Dinu: Not to mention there are still so many subjects to cover!
Suzanne: It’s actually quite amazing to see all the themes that emerge each year. One might think that we would’ve exhausted the subject after 10 years, but that isn’t the case at all. There’s still so much to say.
Dinu: One of the strengths of the City Talks series is that the discussions don’t have to be inspired by current events. The themes always relate to the various aspects of what makes a city.
Suzanne: And many of the themes and issues we’ve looked at over the years have never been resolved and remain timely to this day.
Dinu: And there are still many themes we’ve never addressed that merit exploration. For example, the perspective of various communities on heritage. This evening we’ll be discussing Chinatown, and we recently hosted a very successful Talk about the Indigenous aspects of Montreal. However, these themes were not even on the radar when City Talks began.
HOW HAS THE CITY TALKS SERIES EVOLVED OVER THE YEARS?
Dinu: In the beginning, paradoxically, the City Talks were less discussion and more presentation. Originally, two guests would each speak for twenty minutes or so, establishing a lecturer/audience relationship with the public. Now, guests give shorter presentations followed by discussion and interaction with those in attendance.
Suzanne: We want to make sure the discussions are meaningful because we want people to question and perhaps even contradict each other. We also have a more diverse slate of guest speakers. For example, we now invite journalists and sometimes elected officials to take part. However, and this has been true since the very beginning of City Talks, our guests are always very involved in the community and in their field.
WHAT AFFECT HAS THE CITY TALKS SERIES HAD ON MONTREAL IN THE PAST DECADE?
Dinu: Most of the City Talks are available online, constituting a rather significant library of information. We haven’t tried to publish proceedings from our events, like in academia, but, as Suzanne was saying, our discussions have resonated in society. Perhaps things that are said here have led elected officials and professionals to change their approach or try something new.
Suzanne: People often tell me that the series has made them reflect on and change their viewpoints vis-à-vis a theme that affects them professionally. That’s the real legacy of City Talks, in addition to everything one can find online.
WHO IS THE AUDIENCE FOR CITY TALKS?
Suzanne: I think the series is aimed primarily at the friends of Heritage Montreal, who are passionate about Montreal’s heritage, but it also attracts students, who are always present in great numbers, along with many influential figures from the worlds of architecture, urban planning and heritage.

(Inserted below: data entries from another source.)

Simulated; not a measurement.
{"formula": "K2TiHF7", "space_group": "P2_1/m", "property": "elastic stiffness", "method": {"name": "r²SCAN, from the stresses under small strains with the atoms relaxed, at 0 K", "program": "dft", "known_error": "In our tests of r²SCAN on semiconductors and insulators without moments, the bulk modulus was typically 6% from the measured one (167 crystals), and the shear modulus 4%, mostly too high (57)."}, "notes": ["The remaining notes are on the crystal's structure and ground state.", "The gap of a halide in r²SCAN is typically 25 to 35% too narrow, by our tests."], "caution": "Some of these results are doubtful; see the notes after them.", "values": {"bulk_modulus_GPa": null, "shear_modulus_GPa": null, "young_modulus_GPa": null, "poisson_ratio": null, "elastically_stable": null, "elastic_constants_GPa": null, "density_g_per_cm3": 2.71}, "structure": {"cell": {"a": 6.247, "b": 5.897, "c": 8.795, "beta": 99.77}, "sites": [["K", "2e", 0.1785, 0.25, 0.166], ["K", "2e", 0.7658, 0.25, 0.5098], ["Ti", "2e", 0.3046, 0.25, 0.7137], ["H", "2e", 0.656, 0.25, 0.957], ["F", "2e", 0.2138, 0.25, 0.4993], ["F", "2e", 0.4091, 0.25, 0.93], ["F", "2e", 0.8097, 0.25, 0.9565], ["F", "4f", 0.0989, 0.027, 0.727], ["F", "4f", 0.4908, 0.5267, 0.312]], "relaxed_in": "r²SCAN", "starting_structure": "a calculated one from the Materials Project"}, "ground_state": {"method": "r²SCAN", "program": "dft", "energy_above_hull_meV_per_atom": 0, "magnetic_order": "none"}, "notes_on_the_results": {"notes": ["A strain of about 1% moves atoms by up to 0.19 Å, too far for the stresses to be taken as linear in it, so there are no reliable elastic constants. The crystal is very soft along that motion, or unstable. Atoms of the site F3, counting that element's sites in the structure's order, move furthest, one of them roughly along b, under the strain ε₂ = +1%, ε₄ = −1.5% (x along a and y in the plane of a and b).", "A linear fit to the stresses all the same gives, in GPa, C₁₁ = 55.3, C₁₂ = 22.6, C₁₃ = 29.3, C₂₂ = 24.8, C₂₃ = 14.3, C₃₃ = 25.7, C₄₄ = 2.1, C₅₅ = 20.7, C₆₆ = 18.0, C₁₅ = 2.2, C₂₅ = 0.4, C₃₅ = −0.3, C₄₆ = 3.9 (atoms relaxed under strains of about 1%, x along a and y in the plane of a and b). Hill's mean of those gives a bulk modulus of 22.3 GPa and a shear modulus of 7.3 GPa. These numbers may be far off, and don't count as results."]}, "run_times": {"this_property": ["r²SCAN relaxation in a fixed cell for the elastic constants, 8 runs (22 atoms, 60 k-points): from 17 s (5 steps) to 29 s (8 steps) on 16 vCPUs (AMD EPYC), summing to 3.0 min."]}}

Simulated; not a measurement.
{"formula": "CuPdRhS4", "space_group": "Imma", "property": "Bader charges", "method": {"name": "r²SCAN, with Bader's analysis of the density", "program": "our DFT code", "known_error": "In our tests on over 100 crystals, our DFT code's and VASP's mean charges of an element differed by 0.01 e in the median, and by about 0.3 e at most, in perchlorates, where our DFT code's match a calculation with all the electrons."}, "notes": ["A Bader charge is not an oxidation state: in a salt it's usually smaller, and in an alloy it also counts how the atoms share the space.", "Our own script averages the atoms' charges, and gives any maximum of the density on a bond between two like atoms of a non-metal or metalloid to those atoms.", "The remaining notes are on the crystal's structure and ground state.", "r²SCAN puts Cu's and Ag's filled d levels too high, so such a compound's gap is typically 0.6 to 1.1 eV too narrow, and can close."], "values": {"mean_charges_e": {"Cu": 0.61, "Pd": 0.6, "Rh": 0.65, "S": -0.46}, "mean_basin_volumes_Å3": {"Cu": 14.1, "Pd": 13.8, "Rh": 13.6, "S": 19.7}}, "structure": {"cell": {"a": 6.974, "b": 7.003, "c": 9.859}, "sites": [["Cu", "4e", 0, 0.25, 0.6275], ["Pd", "4a", 0, 0, 0], ["Rh", "4c", 0.25, 0.25, 0.25], ["S", "8h", 0, 0.0212, 0.2428], ["S", "8i", 0.2347, 0.25, 0.01]], "relaxed_in": "r²SCAN", "starting_structure": "a calculated one from the Alexandria database"}, "ground_state": {"method": "r²SCAN", "program": "our DFT code", "energy_above_hull_meV_per_atom": 0, "magnetic_order": "none"}, "run_times": {"this_property": ["Our DFT code, r²SCAN single point with Bader charges (14 atoms, 7×7×7 k-mesh): 12 s on 16 vCPUs (AMD EPYC)."]}}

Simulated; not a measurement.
{"formula": "Be2PN3", "space_group": "Cmc2_1", "property": "Bader charges", "method": {"name": "r²SCAN, with Bader's analysis of the density", "program": "our DFT code", "known_error": "In our tests on over 100 crystals, our DFT code's and VASP's mean charges of an element differed by 0.01 e in the median, and by about 0.3 e at most, in perchlorates, where our DFT code's match a calculation with all the electrons."}, "notes": ["Sites are numbered by element in the order of the structure's list, and are given only where an element's atoms differ by 0.05 e or more.", "A Bader charge is not an oxidation state: in a salt it's usually smaller, and in an alloy it also counts how the atoms share the space.", "Our own script averages the atoms' charges, and gives any maximum of the density on a bond between two like atoms of a non-metal or metalloid to those atoms.", "The remaining notes are on the crystal's structure and ground state.", "The gap in r²SCAN is typically 20 to 30% too narrow, by our tests."], "structure": {"cell": {"a": 8.428, "b": 4.873, "c": 4.564}, "sites": [["Be", "8b", 0.1714, 0.1613, 0], ["P", "4a", 0, 0.3236, 0.484], ["N", "4a", 0, 0.3509, 0.8554], ["N", "8b", 0.16, 0.1733, 0.3794]], "relaxed_in": "r²SCAN", "starting_structure": "a calculated one, made by putting other elements into a structure from the Materials Project or the Crystallography Open Database and relaxing it with the learned potential PET-OMat"}, "values": {"mean_charges_e": {"Be": 1.73, "P": 3.58, "N": -2.34}, "charges_of_unlike_sites_e": {"N1": -2.29, "N2": -2.37}, "mean_basin_volumes_Å3": {"Be": 1.5, "P": 3.3, "N": 13.5}}, "ground_state": {"method": "r²SCAN", "program": "our DFT code", "energy_above_hull_meV_per_atom": 0, "magnetic_order": "none"}, "run_times": {"this_property": ["Our DFT code, r²SCAN single point with Bader charges (12 atoms, 448 k-points): 18 s on 4 vCPUs (AMD EPYC)."]}}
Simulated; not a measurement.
{"formula": "Cd2TeSe", "space_group": "P3m1", "property": "second-order optical susceptibility", "method": {"name": "r²SCAN perturbation theory to third order, for the electrons at low frequency with the ions held, on the structure from r²SCAN+rVV10", "program": "The DFT code, with our own scripts for the figures over directions", "known_error": "The error of these figures isn't known, since our tests against measurement counted no such run."}, "notes": ["The response has local fields but no excitons, and keeps r²SCAN's own gap, which is about 0.7 eV on its k-mesh, though a mesh can miss the band edges.", "If spin–orbit coupling, which this response leaves out, makes the real gap narrower than r²SCAN's is without it, the electrons' response is probably larger, and if it closes or inverts the gap these values don't hold.", "The remaining notes are on the crystal's structure and ground state.", "Without spin–orbit coupling, a narrow gap in r²SCAN+rVV10 of a compound of Sb, Te, Hg or Tl can be too wide as well as too narrow.", "With spin–orbit coupling a gap in r²SCAN+rVV10 is usually too narrow, so it needn't be nearer the real one than the gap without."], "caution": "Some of these results are doubtful; see the notes after them.", "values": {"powder_d_pm_per_V": null, "largest_d_with_pump_and_harmonic_polarised_alike_pm_per_V": null}, "structure": {"cell": {"a": 4.459, "c": 7.303}, "sites": [["Cd", "1a", 0, 0, 0], ["Cd", "1b", "1/3", "2/3", 0.4678], ["Te", "1a", 0, 0, 0.613], ["Se", "1b", "1/3", "2/3", 0.1059]], "relaxed_in": "r²SCAN+rVV10", "starting_structure": "a calculated one from the Materials Project"}, "ground_state": {"method": "r²SCAN+rVV10", "program": "dft", "energy_above_hull_meV_per_atom": 21, "magnetic_order": "none"}, "notes_on_the_results": {"notes": ["This run failed a check, so its figures are only in these notes, as calculated, and aren't given as values. In r²SCAN+rVV10 the least direct gap is only 0.64 eV, under our limit of 0.7 eV, below which a response of third order depends strongly on the gap, and may not be converged.", "d = χ⁽²⁾/2 in pm/V, with x along a and z along c: d₃₃ = −65.6, d₂₂ = −30.3, d₃₁ = +7.21, and symmetry gives the rest.", "Kurtz and Perry's root mean square over orientations, as for a powder, is 33.9 pm/V. With the pump and its harmonic polarised alike, d reaches 65.6 pm/V, along c.", "The electrons' refractive index at low frequency is 2.641 for light polarised across c and 2.662 along it. Miller's ratio, the powder's d over the cube of the mean susceptibility of 6.01, is 0.156 pm/V. The run bounds its own numerical error at 0.08 pm/V in an entry of d.", "The remaining notes are on the crystal's structure and ground state.", "Another structure of this formula, one from the Materials Project in space group P-4m2, lies 6 meV per atom below the crystal."]}, "run_times": {"this_property": ["r²SCAN DFPT Raman tensors and χ⁽²⁾ with their ground state (4 atoms, 100 k-points, 486-point k-mesh for the density and further k-points of its own for the field's response): 3.3 min on 16 vCPUs (AMD EPYC)."]}}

That being said, the audience also always includes members of the general public who are interested in a specific issue and attend an edition of City Talks to learn more about a subject of particular importance to them.
Dinu: Last January’s Talk about densifying Montreal is a good example. This theme interests people who want to know how densification could impact their neighbourhood, urban planners and professionals from the City of Montreal, and developers and investors because it’s an economic development model. Approximately 500 people joined us online for that particular Talk. I believe that City Talks also attract a broad public because they always deal with themes that reflect Montreal realities.
Suzanne: We have a loyal audience that joins us regularly, but we also have an impact on people who are not in attendance. We actually receive feedback about City Talks from people in all sorts of fields, like those who work for the City of Montreal, people in architecture, and students. Our public is much broader than the one hundred or so guests who come to the theatre for each Talk.
WHAT DOES THE FUTURE HOLD FOR CITY TALKS?
Suzanne: The format might evolve, but the number of possible themes is endless.
Dinu: There’s also growing interest in everything that has to do with architecture, urban planning and heritage. The ever-increasing importance of social acceptability means urban heritage issues are receiving a lot of attention. And highlighting Montreal’s heritage is the mission of both the Museum and Heritage Montreal.
Suzanne: Why not continue for another 10 years? Dinu and I will both still be there!